# [BRIEF]
Using the text on the AKS RunCommand weakness below, explain in one to three sentences why an intercepted Entra ID access token could be replayed in a pass-the-token attack.

___ TEXT BLOCK ___

A newly disclosed weakness in Azure Kubernetes Service’s RunCommand feature created a path for attackers to intercept a privileged Entra ID access token during command execution and replay it against other AKS clusters in the same tenant. 

The issue, discovered by Ben Zamir from Cymulate Research Labs, showed how a token intended for a single administrative RunCommand operation could become a tenant-wide lateral movement primitive. Because the token was broadly scoped and not bound to a specific cluster or host, an attacker with local node access or existing cluster-admin privileges could use it to impersonate the invoking administrator across other AKS environments. 

This research highlights a growing cloud security problem: once attackers gain access to identity material, traditional boundaries such as clusters, resource groups, subscriptions, VNets, and environments may no longer provide meaningful isolation. 

Executive Summary 

 A chain of weaknesses was identified in the Azure Kubernetes Service (AKS) RunCommand feature when used with Microsoft Entra ID authentication. These issues allowed an attacker with either local node access or existing cluster-admin privileges to intercept a valid Entra ID access token during RunCommand execution. 

Because the token was broadly scoped at the tenant level and was not bound to a specific cluster, host, or request, it could be replayed in a pass-the-token attack. This allowed the attacker to impersonate the administrative user and gain cluster-admin access to other AKS clusters within the same tenant, based on that user’s permissions. 

Following responsible disclosure, Microsoft acknowledged the issue and deployed a cloud-side fix, which has been automatically applied to AKS clusters. This blog post outlines the technical details, exploitation paths, and recommended mitigations.  

Check out the practical, actionable advice for CISOs and organizations currently utilizing AKS at the end of this blog

AKS RunCommand Privilege & Token Security Weaknesses 

Our research identified three key findings of sensitive credentials exposure, improper access control and improper authorization.

___ SUPPLIED INFORMATION ___

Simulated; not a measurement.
{"case": "S in place of P at the interface of TiN(001) on InP(001)", "method": "The results below are calculated by density functional theory, and not measured. Each follows the name of its functional. The learned potential PET-MAD relaxed 66 starting structures. From its lowest, undistorted sites and displacements of the best, r²SCAN in our DFT code (PAW, 500 eV, Gaussian smearing of 0.1 eV) relaxed 15 to 0.02 eV/Å on a shifted 3×3 k-mesh, and gave the listed sites' values on 5×5. The slab has a dipole correction. Its two ends are held, at the distance that PET-MAD's relaxation or else the clean cell gave, unless r²SCAN's stress across it was over 0.3 GPa and so reset that. HSE06, also in our DFT code, ran on the whole cell at r²SCAN's structures. Its value is its difference from r²SCAN on 2×2, added to r²SCAN's. Taking that on 2×2 with another shift instead moves the energies and shifts that are given by up to 0.11 eV. For 3 of HSE06's sites our DFT code warned that a state with a gap or unpaired electrons might lie lower, which wasn't pursued. Band edges are the bulk crystal's in the same functional, placed in the cell by the potential at its atoms. For the lower density, only each region's lowest site, and any undistorted rival of a distorted one, were relaxed again by r²SCAN in a wider cell, with spin where they had it and values on 3×3. The meshes leave a change of under about 0.03 eV between the densities unresolved. A site has spin only where a moment is given. Nothing has spin–orbit coupling.", "check_against_measurements": "Too few measurements were found to check this method on compounds: r²SCAN missed 5 measured shifts of the barrier, all but one by hydrogen at an unknown density, by 0.06 eV (root mean square), against 0.14 eV for guessing no change. At contacts on Si and Ge the same method failed its checks of both segregation energies and shifts. No measurement tested a segregation or partition energy at a contact on a compound, which site is lowest, the barriers themselves, or any value in HSE06 or at the lower density.", "numerical_checks": "In 24 cases at contacts, r²SCAN single points in VASP came within 0.08 eV of our DFT code's for one segregation energy each and any shift, and a finer k-mesh moved those by up to 0.04 eV. A longer search found no lower site for that energy but for a form of Se in Si that only a dense sheet can take. A slab thinner by a fifth moved four dopants' energies at one contact by up to 0.07 eV from the semiconductor's interior and 0.13 eV from the metal's.", "limits": "This is one ordered interface at 0 K, with one dopant atom in each cell. It has no steps, dislocations, vacancies, clusters or second phases, which can dominate a real sample, and nothing tests whether so much of the dopant would dissolve.", "interface": "Calculated figures here are r²SCAN's, unless another method is named. TiN (rock salt, space group Fm-3m, with a = 4.23 Å before straining) is laid with its (001) face on InP(001), and its [1 0 0] direction along the semiconductor's [1 1 0]. The semiconductor has r²SCAN's own lattice, and the contact is strained to fit it, by −1.3% both along that direction and across it. That leaves it under a mean compression of 6.7 GPa, which a relaxed film lacks. That stress raises a dopant's energy inside the contact by about 0.21 eV for each 5 Å³ that it adds, and does the opposite for one that shrinks the crystal. This orientation was picked because it fits a small cell, and needn't be the one in which a real film grows. The InP ends in a plane of 4 P, with 2 bonds between those atoms. The next plane has 8 Ti and 8 N, and the one over it 8 Ti and 8 N. The bonds from the semiconductor to the contact, up to 1.2 times the sum of the covalent radii, are 4 P–Ti of 2.72 Å. The slab has 30 Å of the semiconductor under 15 Å of the contact. The contact's far face is held on the strained crystal's sites, and is bare. Hydrogen closes 6 of the 8 bonds of the semiconductor's far face, and lone pairs fill the rest. The learned potential PET-MAD searched over where each crystal ends and how the two lie, and r²SCAN relaxed 3 of its lowest structures. The lowest of those was taken, with chemical potentials in the middle of their range. Short anneals with that potential then found no lower arrangement of the same atoms. The search may have missed a lower structure, and kept only abrupt ones, so any mixing or further reaction of the two crystals is left out. The structure wasn't compared with a measured one.", "definitions": "The segregation energy is that of the cell with S on the lowest site found at the interface, less that with it on the lowest found in one side's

___

# [SOLUTION FOR THIS TASK]
The token was broadly scoped at the tenant level and was not bound to a specific cluster, host, or request. For that reason, it could be replayed in a pass-the-token attack.